Throughout his career, Balthus rejected the usual conventions of the art world. He insisted that his paintings should be seen and not read about, and he resisted any attempts made to build a biographical profile. A telegram sent to the Tate Gallery as it prepared for its 1968 retrospective of his works read: "NO BIOGRAPHICAL DETAILS. BEGIN: BALTHUS IS A PAINTER OF WHOM NOTHING IS KNOWN. NOW LET US LOOK AT THE PICTURES. REGARDS. B."
Source:
- Fonds Balthus

The MET notice about the painting
Painting in his austere Paris studio, Balthus imagined and depicted in this monumental canvas an escape from the congested city to the open landscape of Niederhorn Mountain, near Beatenberg, Switzerland.

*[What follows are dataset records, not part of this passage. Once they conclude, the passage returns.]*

Calculated properties

1. Zr2Al2O7 (amorphous), reaction Zr-O + H2O → Zr-OH + H-O of one molecule with one Zr-O bond, for one 2.06 Å Zr–O linkage taken as typical, its target Zr having 8 bonds to O and its leaving O bridging 3 Zr at 111° and 121° to the linkage, with the molecule at the site before reaction: r2SCAN+rVV10 (remark: a learned potential made the glass; other bonds change too) Bader charge of the attacked Zr 2.64 e, Bader charge of the leaving O -1.35 e, Bader charge of the molecule's O -1.43 e, Bader charge of the transferred H 0.64 e
2. ZrO2 (amorphous), reaction Zr-O + H2 → Zr-H + H-O of one molecule with one Zr-O bond, for one 2.02 Å Zr–O linkage taken as typical, its target Zr having 7 bonds to O and its leaving O bridging 3 Zr at 107° and 145° to the linkage, with the molecule at the site before reaction: r2SCAN+rVV10 (remark: a learned potential made the glass) Bader charge of the attacked Zr 2.66 e, Bader charge of the leaving O -1.29 e, Bader charge of the molecule's attacking H -0.04 e, Bader charge of the transferred H 0.00 e
3. ZrSiO4 (amorphous), reaction Zr-O + H2O → Zr-OH + H-O of one molecule with one Zr-O bond, initial state with the molecule next to one 2.09 Å bond chosen for a low-lying saddle point, target Zr bound to 5 O, departing O bound to 3 Zr at 98° and 149° from the bond: r2SCAN+rVV10 (remark: a learned potential made the glass; other bonds change too) Bader charge of the attacked Zr 2.66 e, Bader charge of the leaving O -1.31 e, Bader charge of the molecule's O -1.34 e, Bader charge of the transferred H 0.66 e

Computed values

Calculations on MgAg4Au (C2/m) with r2SCAN meta-GGA yield an absorption of a small sphere in water (400 to 700 nm) of 33 μm²/μm³ and an absorption of a small sphere in water (700 to 1350 nm) of 0.93 μm²/μm³.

A hiking party of seven explores the mountainous terrain together, yet the figures are strangely isolated from one another, a persistent characteristic of Balthus’s work. The figure’s disparate poses and activities—walking, stretching, kneeling, and sleeping—heighten their detachment and enhance the scale and remoteness of the landscape. Invoking life in summer, The Mountain is one in an abandoned series of four canvases meant to symbolize the seasons.